*WHAT YOU WILL DO*. Starting at the line below holding "of 4.68 MHz." and stopping at the line holding "asymmetry η of 0.35.", print every line exactly, both ends included, and leave the rest out.

(Stored data)
*** Begin section ***

First-principles data

## Mn0.25Co0.75Pt3 in Pm-3m, random alloy
r2SCAN results
average nearest-neighbor distance d(Mn–Pt): 2.76 angstrom
average nearest-neighbor distance d(Co–Pt): 2.74 angstrom

## Gd0.5Y1.5BiO2 in I4/mmm, #139, random alloy
r2SCAN results
average nearest-neighbor distance d(Gd–O): 2.26 angstrom
average nearest-neighbor distance d(Y–O): 2.23 angstrom

## Ta0.5Ho0.5B2 in P6/mmm, #191, random alloy
r2SCAN results
average nearest-neighbor distance d(Ta–B): 2.52 angstrom
average nearest-neighbor distance d(Ho–B): 2.57 angstrom

## Zr0.25Lu0.75Ge2 in Cmcm, random alloy
r2SCAN results
average nearest-neighbor distance d(Zr–Ge): 2.94 angstrom
average nearest-neighbor distance d(Lu–Ge): 2.97 angstrom

## AgGa0.633Al0.367O2 in R-3m, #166, random alloy
r2SCAN results
average nearest-neighbor distance d(Ga–O): 1.99 angstrom
average nearest-neighbor distance d(Al–O): 1.93 angstrom

## BaRu0.5Cr1.5As2 in I4/mmm, random alloy
r2SCAN results
average nearest-neighbor distance d(Ru–As): 2.44 angstrom
average nearest-neighbor distance d(Cr–As): 2.52 angstrom

## NbSeS in P63/mmc, #194, random alloy
r2SCAN+rVV10 results
average nearest-neighbor distance d(Nb–Se): 2.61 angstrom
average nearest-neighbor distance d(Nb–S): 2.48 angstrom

## YMg0.5Au0.5 in Pm-3m, #221, random alloy
r2SCAN results
average nearest-neighbor distance d(Y–Mg): 3.25 angstrom
average nearest-neighbor distance d(Y–Au): 3.15 angstrom

## Cd0.486Mg0.514Te in F-43m, #216, random alloy
r2SCAN+rVV10 results
average nearest-neighbor distance d(Cd–Te): 2.82 angstrom
average nearest-neighbor distance d(Mg–Te): 2.79 angstrom

## Sn0.738Zr0.262O2 in P42/mnm, #136, random alloy
r2SCAN results
average nearest-neighbor distance d(Sn–O): 2.07 angstrom
average nearest-neighbor distance d(Zr–O): 2.10 angstrom

## Fe0.75Zr0.25Pt3 in Pm-3m, #221, random alloy
r2SCAN results
average nearest-neighbor distance d(Fe–Pt): 2.76 angstrom
average nearest-neighbor distance d(Zr–Pt): 2.80 angstrom

## Cu3AsS2Se2 in I-42m, #121, random alloy
r2SCAN results
average nearest-neighbor distance d(Cu–S): 2.27 angstrom
average nearest-neighbor distance d(Cu–Se): 2.40 angstrom
average nearest-neighbor distance d(As–S): 2.30 angstrom
average nearest-neighbor distance d(As–Se): 2.42 angstrom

PBEsol predicts that monoclinic Sc9AlIn2N12 (C2/m) has a mean atomic volume of 11.2 A^3/atom. In experiments on Pt (Fm-3m), the volume is 15.09 Å³/atom (diffraction). PBE gives face-centered cubic Pt a mean atomic volume of 15.6 A^3/atom. PBEsol predicts that monoclinic ZrTaVSi6 (P2) has a mean atomic volume of 14.5 A^3/atom. LDA gives 1T-HfS2 (P-3m1) a mean atomic volume of 20.7 A^3/atom. PBEsol predicts that monoclinic Hg4Mg5ZnS4Te6 (Pm) has a mean atomic volume of 29.2 A^3/atom. PBE+D3(BJ) gives monoclinic In3Sb3SeTe5S3 (Cm) a mean atomic volume of 27.5 A^3/atom. PBE+D3 gives Ba3SrO2I4 (Cm) a mean atomic volume of 34.2 A^3/atom. When LiGaO2 (Pna21) is measured, the volume is 10.75 Å³/atom (diffraction). PBEsol gives alpha-LiGaO2 (R-3m) a mean atomic volume of 8.8 A^3/atom. Experimentally, Al2Cu (I4/mcm) has a volume of 14.96 Å³/atom (diffraction). EAM (force field) predicts that orthorhombic Al2Cu (Cmcm) has a mean atomic volume of 13.6 A^3/atom. PBEsol predicts that FeNi3B4 (Pm) has a mean atomic volume of 7.8 A^3/atom. PBEsol predicts that Ti2V2SiGe3 (Fmm2) has a mean atomic volume of 14.5 A^3/atom. In the lab, KHg2 (Imma) shows a volume of 30.55 Å³/atom (diffraction). r2SCAN predicts that orthorhombic KHg2 (Imma) has a mean atomic volume of 31.5 A^3/atom. PBEsol gives Fe2HfO4 (Fd-3m) a mean atomic volume of 11.5 A^3/atom. PBE+D3(BJ) predicts that trigonal ordered In0.5Ga0.5Se (P3m1) has a mean atomic volume of 26.8 A^3/atom. PBE predicts that Sr2HfSnO6 (I4/m) has a mean atomic volume of 13.8 A^3/atom. Experimentally, Sc (P63/mmc) has a volume of 25.00 Å³/atom (diffraction). PBEsol predicts that hcp Sc has a mean atomic volume of 23.6 A^3/atom. Experimentally, Sr2CuWO6 (I4/m) has a volume of 12.40 Å³/atom (diffraction). PBE gives double perovskite Sr2CuWO6 a mean atomic volume of 12.9 A^3/atom. PBEsol predicts that tetragonal La4MnFeCo2Si4 (I-42m) has a mean atomic volume of 19.2 A^3/atom. PBE gives GaBP2 (P-4m2) a mean atomic volume of 15.9 A^3/atom. PBE gives rhombohedral ordered CdS0.8Se0.2 (R3m) a mean atomic volume of 26.7 A^3/atom. PBE gives orthorhombic RuMnO4 (Cmmm) (remark: doubtful) a mean atomic volume of 10.1 A^3/atom. GFN1-xTB (tight binding) gives Co3PtSi4 (R3) a mean atomic volume of 12.6 A^3/atom. r2SCAN predicts that GaAl3Sb4 (Amm2) has a mean atomic volume of 29.4 A^3/atom. In experiments on Si (Fd-3m), the volume is 20.02 Å³/atom (diffraction). PBE gives monoclinic Si (C2/m) a mean atomic volume of 21.2 A^3/atom.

Computed values

When fluorite-type BaBr2 in Fm-3m is calculated with r²SCAN+rVV10, the calculated density is 4.39 g/cc, the energy above the lowest-energy combination of other phases is 23 meV atom⁻¹ and the atomisation energy per atom is 4.26 eV atom⁻¹. Experiment gives BaBr2 (C23, Pnma) a density of 4.781 g/cm³. Experiment gives BaBr2 (Pnma) a cohesive energy of 3.97 eV per atom.
When ScPtCu intermetallic in No. 63 is calculated with DFT (PBEsol), the calculated density is 10.48 g/cc and the Fermi-level density of states is 0.63 per eV per atom.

When OsCeSi in P4/nmm is calculated with r²SCAN, the reflectance at 450 nm is 44 %, the reflectance at 550 nm is 41 %, the reflectance at 633 nm is 46 % and the reflectance at 650 nm is 47 %. We ran r²SCAN on Al<sub>9</sub>Mn<sub>2</sub>La in P6/mmm and found that its maximum ρλ over the transport axes is 47.2 ×10⁻¹⁶ Ω m². When Ca2RhAs2 in C2/m is calculated with r²SCAN, the σ<sub>abs</sub>/V for a small spherical nanoparticle in water at λ = 400–700 nm is 19 μm²/μm³ and the σ<sub>abs</sub>/V for a small spherical nanoparticle in water at λ = 700–1350 nm is 7.5 μm²/μm³. When ordered SnSe<sub>1.5</sub>S<sub>0.5</sub> in Pm is calculated with r²SCAN+rVV10, the C11 is 27.5 GPa, the C12 is 12.2 GPa, the C13 is 12.3 GPa, the C22 is 116 GPa, the C23 is 31.6 GPa and the C33 is 117 GPa. When K2Ca(CO3)2 in R-3m is calculated with r²SCAN, the electric field gradient asymmetry η at the carbon nucleus is 0.00, the electric field gradient (EFG) V<sub>zz</sub> at oxygen nuclei is 12.3 ×10²¹ V/m², the electric field gradient asymmetry η at the oxygen nucleus is 0.99, the absolute value of the nuclear quadrupole coupling constant of oxygen is 7.60 MHz and the frequency of the uppermost O NQR line is 2.01 MHz. We ran r²SCAN on NaTcO<sub>5</sub>P in C2/c and found that its largest sphere-integrated spin magnetisation is 1.39 μ_B and its min E(other magnetic orders) − min E(altermagnetic orders) is -9.3 meV per magnetic atom. When KNaCmF<sub>6</sub> in P-3 is calculated with r²SCAN, the V/N is 14.1 A^3/atom. We ran r²SCAN on InPd<sub>2</sub>Lu<sub>2</sub> in P4/mbm and found that its N_5d(E<sub>F</sub>) of Lu in states/(eV·Lu atom) is 0.53, its N_4f(E<sub>F</sub>) of Lu in states/(eV·Lu atom) is 0.002, its N_4d(E<sub>F</sub>) of Pd in states/(eV·Pd atom) is 0.11, its N_5s(E<sub>F</sub>) of In in states/(eV·In atom) is 0.034 and its N_5p(E<sub>F</sub>) of In in states/(eV·In atom) is 0.55.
With r²SCAN, we obtain for manganese iron cobalt antimonide (Mn<sub>3</sub>FeCo<sub>4</sub>Sb<sub>2</sub>) (I4/mmm, No. 139) (remark: the magnetic order is undecided) a net spin moment of 1.95 Bohr magnetons per atom.
With r²SCAN, we obtain for hafnium platinum germanide (HfPtGe) (P6<sub>3</sub>mc, No. 186) a net spin moment of 0.00 Bohr magnetons per atom.
Calculations on BaLaPd4GeSi3 (P4/nmm) with r²SCAN yield a net spin moment of 0.00 Bohr magnetons per atom.
With r2SCAN+rVV10, we obtain for Ca2CuSbTe (P63/mmc) a net spin moment of 0.00 Bohr magnetons per atom.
Simulation summary

Calculations on an O atom (bonded to 1 Ga and 2 Zn; 2.98 Å from the defect) at an O vacancy holding one H (charge -1; as H on metal; the missing O was bonded to 2 In, 1 Ga and 1 Zn; nearest metals Zn at 1.6 Å, Ga at 2.2 Å, In at 2.4 Å, Ga at 3.1 Å and In at 3.3 Å) in amorphous InGaZnO4 (a-InGaZnO4) with r2SCAN (remark: such values missed their lab check; a learned potential made the glass; metals trap two of the electrons, and in HSE06 such forms are almost never as stable as charge +1) yield a quadrupole coupling C_Q of ¹⁷O of 5.22 MHz and a field-gradient asymmetry η of 0.56.

Calculations on an O atom (bonded to 3 In and 1 Zn; 2.16 Å from the defect) at interstitial H (charge +1; as a hydroxyl; nearest metals Zn at 2.3 Å, Zn at 2.5 Å, Zn at 2.5 Å, In at 2.6 Å and In at 2.7 Å) in amorphous InGaZnO_x (In/Ga/Zn molar ratio 3/1/2) with HSE06 on r²SCAN geometries (remark: such values missed their lab check; a learned potential made the glass; the sign means little, as η is near 1) yield a quadrupole coupling C_Q of ¹⁷O of -2.84 MHz.

Calculations on an O atom (bonded to 4 In; 2.51 Å from the defect) at an O vacancy holding two H (charge 0; as two H on metals; the missing O was bonded to 2 In and 2 Ga; nearest metals Ga at 2.1 Å, In at 2.1 Å, Ga at 2.2 Å, In at 2.5 Å and Ga at 3.3 Å) in indium gallium oxide (amorphous, 3 In per 1 Ga) with r2SCAN (remark: such values missed their lab check; a learned potential made the glass) yield a quadrupole coupling C_Q of ¹⁷O of 1.11 MHz and a field-gradient asymmetry η of 0.84.

Calculations on an O atom (bonded to 1 In, 1 Ga and 2 Zn; 3.71 Å from the defect) at an O vacancy (charge 0; the missing O was bonded to 2 In and 2 Zn; nearest metals In at 1.6 Å, Zn at 1.8 Å, Zn at 2.1 Å, In at 2.3 Å and Ga at 3.7 Å) in amorphous InGaZnO_x (In/Ga/Zn molar ratio 5/1/6) with LAK on r²SCAN geometries (remark: such values missed their lab check; a learned potential made the glass) yield a quadrupole coupling C_Q of ¹⁷O of 3.40 MHz.

With LAK on r²SCAN geometries, we obtain for an O atom (bonded to 1 Ga and 2 Zn; 3.32 Å from the defect) at an O vacancy (charge 0; the missing O was bonded to 2 Ga and 1 Zn; nearest metals Ga at 1.5 Å, Ga at 1.7 Å, Zn at 2.2 Å, Ga at 3.2 Å and Ga at 3.3 Å) in gallium zinc oxide (amorphous, 2 Ga per 1 Zn) (remark: such values missed their lab check; a learned potential made the glass) a quadrupole coupling C_Q of ¹⁷O of 4.68 MHz.

With r2SCAN, we obtain for an O atom (bonded to 2 In, 1 Ga and 1 Zn at 1.94 to 2.25 Å) in amorphous InGaZnO_x (In/Ga/Zn molar ratio 2/1/1) (pristine, quenched model 6) (remark: such values missed their lab check; a learned potential made the glass; the sign means little, as η is near 1) a quadrupole coupling C_Q of ¹⁷O of 1.98 MHz and a field-gradient asymmetry η of 0.90.

With LAK on r²SCAN geometries, we obtain for an O atom (bonded to 4 In; 2.99 Å from the defect) at an O vacancy (charge +2; the missing O was bonded to 3 In and 1 Zn; nearest metals In at 2.5 Å, In at 2.5 Å, In at 2.6 Å, Zn at 2.7 Å and In at 3.3 Å) in amorphous InGaZnO_x (In/Ga/Zn molar ratio 10/1/1) (remark: such values missed their lab check; a learned potential made the glass) a quadrupole coupling C_Q of ¹⁷O of 1.65 MHz.

Calculations on an O atom (bonded to 2 In and 2 Zn; 3.38 Å from the defect) at interstitial H (charge -1; as H on metal; nearest metals In at 1.7 Å, In at 2.4 Å, In at 3.1 Å, Zn at 3.3 Å and Zn at 3.6 Å) in amorphous InGaZnO_x (In/Ga/Zn molar ratio 4/2/3) with r2SCAN (remark: such values missed their lab check; a learned potential made the glass; usually not the lowest form at this charge) yield a quadrupole coupling C_Q of ¹⁷O of -2.68 MHz and a field-gradient asymmetry η of 0.35.

Calculations on an O atom (bonded to 2 Ga and 1 Zn; 3.46 Å from the defect) at interstitial H (charge +1; as a hydroxyl; nearest metals Zn at 2.3 Å, In at 2.5 Å, Zn at 2.6 Å, In at 2.6 Å and In at 2.8 Å) in amorphous InGaZnO_x (In/Ga/Zn molar ratio 2/2/1) with HSE06 on r²SCAN geometries (remark: such values missed their lab check; a learned potential made the glass) yield a quadrupole coupling C_Q of ¹⁷O of 5.39 MHz.

With HSE06 on r²SCAN geometries, we obtain for an O atom (bonded to 1 In and 3 Zn; 3.46 Å from the defect) at interstitial H (charge -1; as a hydroxyl; nearest metals Zn at 2.4 Å, Zn at 2.5 Å, Zn at 2.5 Å, Zn at 2.6 Å and Zn at 2.7 Å) in indium zinc oxide (amorphous, 1 In per 5 Zn) (remark: such values missed their lab check; a learned potential made the glass; metals trap two of the electrons, and in HSE06 such forms are almost never as stable as charge +1; includes a lasting rearrangement of the glass) a quadrupole coupling C_Q of ¹⁷O of -1.93 MHz.

Calculations on an O atom (bonded to 3 In and 1 Zn; 3.32 Å from the defect) at an O vacancy (charge +2; the missing O was bonded to 3 In and 2 Zn; nearest metals In at 2.0 Å, In at 2.4 Å, Zn at 2.5 Å, Zn at 2.7 Å and In at 2.7 Å) in indium zinc oxide (amorphous, 1 In per 1 Zn) with r2SCAN (remark: such values missed their lab check; a learned potential made the glass; the sign means little, as η is near 1) yield a quadrupole coupling C_Q of ¹⁷O of -3.60 MHz and a field-gradient asymmetry η of 0.95.

Calculations on an O atom (bonded to 3 Ga; 3.04 Å from the defect) at an O vacancy (charge 0; the missing O was bonded to 1 In and 1 Ga; nearest metals Ga at 1.6 Å, In at 1.7 Å, Ga at 2.8 Å, Zn at 3.0 Å and Ga at 3.7 Å) in amorphous InGaZnO_x (In/Ga/Zn molar ratio 1/4/1) with LAK on r²SCAN geometries (remark: such values missed their lab check; a learned potential made the glass) yield a quadrupole coupling C_Q of ¹⁷O of -3.66 MHz.

Calculations on an O atom (bonded to 2 In and 1 Ga; to 3 In and 1 Ga without the defect; 3.63 Å from the defect) at interstitial H (charge -1; as a hydroxyl; nearest metals Zn at 2.6 Å, In at 2.8 Å, In at 2.9 Å, In at 3.1 Å and In at 3.1 Å) in amorphous InGaZnO_x (In/Ga/Zn molar ratio 5/1/3) with HSE06 on r²SCAN geometries (remark: such values missed their lab check; a learned potential made the glass; metals trap two of the electrons, and in HSE06 such forms are almost never as stable as charge +1; includes a lasting rearrangement of the glass) yield a quadrupole coupling C_Q of ¹⁷O of -4.84 MHz.

Calculations on an O atom (bonded to 1 Ga and 3 Zn; 3.21 Å from the defect) at interstitial H (charge -1; as H on metal; nearest metals Zn at 1.5 Å, In at 2.0 Å, In at 3.3 Å, Zn at 3.6 Å and In at 3.7 Å) in amorphous InGaZnO_x (In/Ga/Zn molar ratio 1/1/2) with LAK on r²SCAN geometries (remark: such values missed their lab check; a learned potential made the glass; usually not the lowest form at this charge; includes a lasting rearrangement of the glass; the sign means little, as η is near 1) yield a quadrupole coupling C_Q of ¹⁷O of 1.94 MHz.

With LAK on r²SCAN geometries, we obtain for an O atom (bonded to 1 In and 3 Zn; 3.59 Å from the defect) at an O vacancy holding two H (charge +2; as one H on metal and a hydroxyl; the missing O was bonded to 2 In and 2 Zn; nearest metals Zn at 2.0 Å, In at 2.1 Å, In at 2.6 Å, Zn at 3.0 Å and Zn at 3.0 Å) in amorphous In-Zn oxide (In:Zn = 1:2) (remark: such values missed their lab check; a learned potential made the glass) a quadrupole coupling C_Q of ¹⁷O of 1.93 MHz.

Calculations on an O atom (bonded to 2 In, 1 Ga and 1 Zn at 1.90 to 2.40 Å) in amorphous InGaZnO_x (In/Ga/Zn molar ratio 2/1/2) (pristine, quenched model 3) with LAK on r²SCAN geometries (remark: such values missed their lab check; a learned potential made the glass) yield a quadrupole coupling C_Q of ¹⁷O of 1.11 MHz.

With LAK on r²SCAN geometries, we obtain for an O atom (bonded to 4 Ga at 1.90 to 2.11 Å) in amorphous Ga2O3 (a-Ga2O3) (pristine, quenched model 1) (remark: such values missed their lab check; a learned potential made the glass) a quadrupole coupling C_Q of ¹⁷O of 1.71 MHz.

Calculations on an O atom (bonded to 4 In at 2.07 to 2.46 Å) in amorphous In-Ga oxide (In:Ga = 2:1) (defect-free, quenched sample 1) with r2SCAN (remark: such values missed their lab check; a learned potential made the glass; the sign means little, as η is near 1) yield a quadrupole coupling C_Q of ¹⁷O of -2.74 MHz and a field-gradient asymmetry η of 0.90.

Calculations on an O atom (bonded to 2 In and 2 Zn; 2.59 Å from the defect) at interstitial H (charge -1; as H on metal; nearest metals In at 1.8 Å, Zn at 2.1 Å, In at 2.6 Å, Zn at 2.8 Å and In at 3.0 Å) in amorphous InGaZnO_x (In/Ga/Zn molar ratio 4/1/1) with HSE06 on r²SCAN geometries (remark: such values missed their lab check; a learned potential made the glass; usually not the lowest form at this charge) yield a quadrupole coupling C_Q of ¹⁷O of -1.62 MHz.

Calculations on an O atom (bonded to 1 In and 3 Ga; 3.47 Å from the defect) at interstitial H (charge -1; as H on metal; nearest metals Ga at 1.6 Å, In at 1.8 Å, Ga at 3.3 Å, In at 3.3 Å and In at 3.5 Å) in indium gallium oxide (amorphous, 1 In per 1 Ga) with HSE06 on r²SCAN geometries (remark: such values missed their lab check; a learned potential made the glass; usually not the lowest form at this charge; includes a lasting rearrangement of the glass) yield a quadrupole coupling C_Q of ¹⁷O of 1.95 MHz.

With LAK on r²SCAN geometries, we obtain for an O atom (bonded to 1 In and 2 Ga; 2.66 Å from the defect) at an O vacancy holding two H (charge 0; as two H on metals; the missing O was bonded to 2 In, 1 Ga and 1 Zn; nearest metals In at 1.8 Å, Ga at 2.1 Å, Zn at 2.4 Å, In at 2.4 Å and In at 3.4 Å) in amorphous InGaZnO_x (In/Ga/Zn molar ratio 2/3/1) (remark: such values missed their lab check; a learned potential made the glass) a quadrupole coupling C_Q of ¹⁷O of 5.29 MHz.

Calculations on an O atom (bonded to 2 Ga and 2 Zn; 3.31 Å from the defect) at an O vacancy (charge 0; the missing O was bonded to 1 Ga and 2 Zn; nearest metals Ga at 1.5 Å, Zn at 1.6 Å, Zn at 2.0 Å, Ga at 3.1 Å and Zn at 3.6 Å) in gallium zinc oxide (amorphous, 1 Ga per 2 Zn) with r2SCAN (remark: such values missed their lab check; a learned potential made the glass) yield a quadrupole coupling C_Q of ¹⁷O of -2.65 MHz and a field-gradient asymmetry η of 0.73.

With LAK on r²SCAN geometries, we obtain for an O atom (bonded to 2 Ga and 1 Zn; 3.16 Å from the defect) at interstitial H (charge +1; as a hydroxyl; nearest metals Zn at 2.4 Å, In at 2.5 Å, In at 2.8 Å, Ga at 2.9 Å and Zn at 2.9 Å) in amorphous InGaZnO_x (In/Ga/Zn molar ratio 1/3/2) (remark: such values missed their lab check; a learned potential made the glass) a quadrupole coupling C_Q of ¹⁷O of 4.30 MHz.

Calculations on an O atom (bonded to 3 Ga; 2.67 Å from the defect) at an O vacancy holding one H (charge -1; as H on metal; the missing O was bonded to 3 Ga; nearest metals Ga at 2.1 Å, Ga at 2.2 Å, Ga at 2.3 Å, Ga at 3.1 Å and Ga at 3.7 Å) in indium gallium oxide (amorphous, 1 In per 5 Ga) with LAK on r²SCAN geometries (remark: such values missed their lab check; a learned potential made the glass; metals trap two of the electrons, and in HSE06 such forms are almost never as stable as charge +1; includes a lasting rearrangement of the glass) yield a quadrupole coupling C_Q of ¹⁷O of 4.50 MHz.

With r2SCAN, we obtain for an O atom (bonded to 3 In and 1 Zn; to 3 In and 2 Zn without the defect; 2.68 Å from the defect) at an O vacancy holding two H (charge 0; as two H on metals; the missing O was bonded to 3 In and 1 Zn; nearest metals In at 2.1 Å, Zn at 2.1 Å, In at 2.2 Å, In at 2.6 Å and Zn at 2.9 Å) in indium zinc oxide (amorphous, 1 In per 3 Zn) (remark: such values missed their lab check; a learned potential made the glass) a quadrupole coupling C_Q of ¹⁷O of 5.15 MHz and a field-gradient asymmetry η of 0.47.

Calculations on an O atom (bonded to 4 In at 2.09 to 2.16 Å) in amorphous In2O3 (a-In2O3) (pristine, quenched model 4) with r2SCAN (remark: such values missed their lab check; a learned potential made the glass) yield a quadrupole coupling C_Q of ¹⁷O of 1.57 MHz and a field-gradient asymmetry η of 0.69.

With LAK on r²SCAN geometries, we obtain for an O atom (bonded to 1 In and 3 Zn; 2.84 Å from the defect) at interstitial H (charge -1; as H on metal; nearest metals Zn at 1.7 Å, Zn at 1.8 Å, Zn at 2.2 Å, Zn at 2.7 Å and Zn at 2.9 Å) in amorphous InGaZnO_x (In/Ga/Zn molar ratio 1/1/4) (remark: such values missed their lab check; a learned potential made the glass; usually not the lowest form at this charge) a quadrupole coupling C_Q of ¹⁷O of -3.28 MHz.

*** End section ***

*RESULT OF THIS EXERCISE*.
With LAK on r²SCAN geometries, we obtain for an O atom (bonded to 1 Ga and 2 Zn; 3.32 Å from the defect) at an O vacancy (charge 0; the missing O was bonded to 2 Ga and 1 Zn; nearest metals Ga at 1.5 Å, Ga at 1.7 Å, Zn at 2.2 Å, Ga at 3.2 Å and Ga at 3.3 Å) in gallium zinc oxide (amorphous, 2 Ga per 1 Zn) (remark: such values missed their lab check; a learned potential made the glass) a quadrupole coupling C_Q of ¹⁷O of 4.68 MHz.

With r2SCAN, we obtain for an O atom (bonded to 2 In, 1 Ga and 1 Zn at 1.94 to 2.25 Å) in amorphous InGaZnO_x (In/Ga/Zn molar ratio 2/1/1) (pristine, quenched model 6) (remark: such values missed their lab check; a learned potential made the glass; the sign means little, as η is near 1) a quadrupole coupling C_Q of ¹⁷O of 1.98 MHz and a field-gradient asymmetry η of 0.90.

With LAK on r²SCAN geometries, we obtain for an O atom (bonded to 4 In; 2.99 Å from the defect) at an O vacancy (charge +2; the missing O was bonded to 3 In and 1 Zn; nearest metals In at 2.5 Å, In at 2.5 Å, In at 2.6 Å, Zn at 2.7 Å and In at 3.3 Å) in amorphous InGaZnO_x (In/Ga/Zn molar ratio 10/1/1) (remark: such values missed their lab check; a learned potential made the glass) a quadrupole coupling C_Q of ¹⁷O of 1.65 MHz.

Calculations on an O atom (bonded to 2 In and 2 Zn; 3.38 Å from the defect) at interstitial H (charge -1; as H on metal; nearest metals In at 1.7 Å, In at 2.4 Å, In at 3.1 Å, Zn at 3.3 Å and Zn at 3.6 Å) in amorphous InGaZnO_x (In/Ga/Zn molar ratio 4/2/3) with r2SCAN (remark: such values missed their lab check; a learned potential made the glass; usually not the lowest form at this charge) yield a quadrupole coupling C_Q of ¹⁷O of -2.68 MHz and a field-gradient asymmetry η of 0.35.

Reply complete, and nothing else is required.